Subsystem	Role	Primary Event Contribution	Addendum
Web Frontend	Stress publisher + observer	`workflow.step` at ~1000/sec	web-frontend-v1352-addendum.md
Distiller Bridge	Vocabulary change source	`vocabulary.mismatch`	distiller-bridge-v1352-addendum.md
Open Science	Subscriber + auditor	`fair.`, `cross_project.`	open-science-v1352-addendum.md
Sky-Parlour	Downstream visualizer	consumes everything above	skyparlour-v1352-addendum.md

Reference Notebook¶

The scenario is captured as a runnable walkthrough in notebooks/32_full_stack_ecosystem_demo.ipynb. The notebook imports each subsystem's setup helper, registers subscribers in the correct order, drives the scenario from the top of the topology down, and records metrics and spans for post-run inspection. Use the notebook as the authoritative starting point; the sections below describe the same run at prose level.

Sequencing the End-to-End Run¶

The scenario runs in four overlapping phases. Each phase introduces events that the downstream phases consume.

Phase A -- Quiescent Baseline (t+0 to t+5 s)¶

The event bus is started, all four subsystems attach their subscribers, and the OTel tracer is initialized. No synthetic traffic yet. The baseline captures idle metrics so that later deltas are interpretable.

Phase B -- Vocabulary Evolution (t+5 s to t+10 s)¶

The Distiller Bridge receives a Fornax class map with two additions and one removal (see the Distiller Bridge addendum for the exact deltas). The bridge emits three vocabulary.mismatch events. The Open Science subscriber schedules a cross-project reconciliation check and begins collecting evidence.

Phase C -- Stress Burst (t+10 s to t+20 s)¶

The Web Frontend stress harness begins publishing workflow.step events at 1000/sec for 10 seconds. Sky-Parlour's bridge forwards the events to the Phase-17 enricher. Open Science remains subscribed; its fair.check cadence is set low enough (every 30 seconds) that the burst does not trigger a duplicate check.

Phase D -- Cross-Project FAIR Audit (t+20 s to t+35 s)¶

With the vocabulary change reconciled and the stress burst concluded, Open Science triggers a full assess_cross_project run against FCC, PAOM, and AOME. Sky-Parlour renders the resulting fair.principle. evaluated events live.

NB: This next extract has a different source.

Simulation summary

[HSE06 on r2SCAN geometries] amorphous InGaZnO4, Zn atom (bonded to 4 O; 3.42 Å from the defect) at an O vacancy holding one H (charge +1; as H on metal; the missing O was bonded to 2 In, 1 Ga and 1 Zn; nearest metals Ga at 2.0 Å, In at 2.3 Å, Zn at 2.3 Å, In at 2.4 Å and Zn at 3.3 Å) (remark: such values missed their lab check; a learned potential made the glass): quadrupole coupling C_Q of ⁶⁷Zn = 20.6 MHz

At the r2SCAN level, Zr2SnSb2 (P4/mbm) shows a ratio of absorption cross-section to particle volume for a small sphere suspended in water at wavelengths of 400 to 700 nm of 11 μm²/μm³ and a ratio of absorption cross-section to particle volume for a small sphere suspended in water at wavelengths of 700 to 1350 nm of 4.9 μm²/μm³. At the r2SCAN level, La2Zn4GaSi3 (P-4m2, No. 115) shows a ratio of absorption cross-section to particle volume for a small sphere suspended in water at wavelengths of 400 to 700 nm of 12 μm²/μm³ and a ratio of absorption cross-section to particle volume for a small sphere suspended in water at wavelengths of 700 to 1350 nm of 4.4 μm²/μm³. According to r2SCAN, Mg2Pd5SnSi2 (P4/mbm, No. 127) has a ratio of absorption cross-section to particle volume for a small sphere suspended in water at wavelengths of 400 to 700 nm of 23 μm²/μm³ and a ratio of absorption cross-section to particle volume for a small sphere suspended in water at wavelengths of 700 to 1350 nm of 4.8 μm²/μm³. At the r2SCAN level, ZrTiCu (P4/mmm, No. 123) shows a ratio of absorption cross-section to particle volume for a small sphere suspended in water at wavelengths of 400 to 700 nm of 15 μm²/μm³ and a ratio of absorption cross-section to particle volume for a small sphere suspended in water at wavelengths of 700 to 1350 nm of 3.8 μm²/μm³.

The final cross_project.assessment.completed event carries the headline scores.

OpenTelemetry Trace Layout¶

A single root span -- ecosystem.v1352.run -- wraps the entire scenario. Each phase and each subsystem adds nested spans. The resulting trace is self-contained: operators can filter by span name to zoom into any subsystem.

Top-Level Span Hierarchy¶

Level	Span Name	Parent	Typical Duration
0	`ecosystem.v1352.run`	(root)	~35 s
1	`phase.baseline`	root	5 s
1	`phase.vocab_evolution`	root	5 s
1	`phase.stress_burst`	root	10 s
1	`phase.fair_audit`	root	15 s

Subsystem-Level Span Names¶

Subsystem	Span Name	Emitted Per
Event bus	`event.publish`	Event
Subscribers	`subscriber.invoke`	Delivery
Action engine	`workflow.step`	Step
Vocabulary loader	`vocab.verify`	Verification run
Compliance	`compliance.reaudit`	Affected requirement
FAIR audit	`fair.principle.evaluate`	Principle per project
Cross-project	`federation.assess`	Assessment run
Visualization	`viz.bridge.forward`	Forwarded payload

Correlating Cross-Subsystem Spans¶

Every event carries a trace_id attribute generated at publish time by the event bus. Subscribers attach their spans to that trace ID, which means a single event produced in phase B can be followed through its reception in phase C (Sky-Parlour) and its contribution to phase D (Open Science). The trace viewer is the correct tool for walking this path; logs alone are insufficient because the bus is asynchronous.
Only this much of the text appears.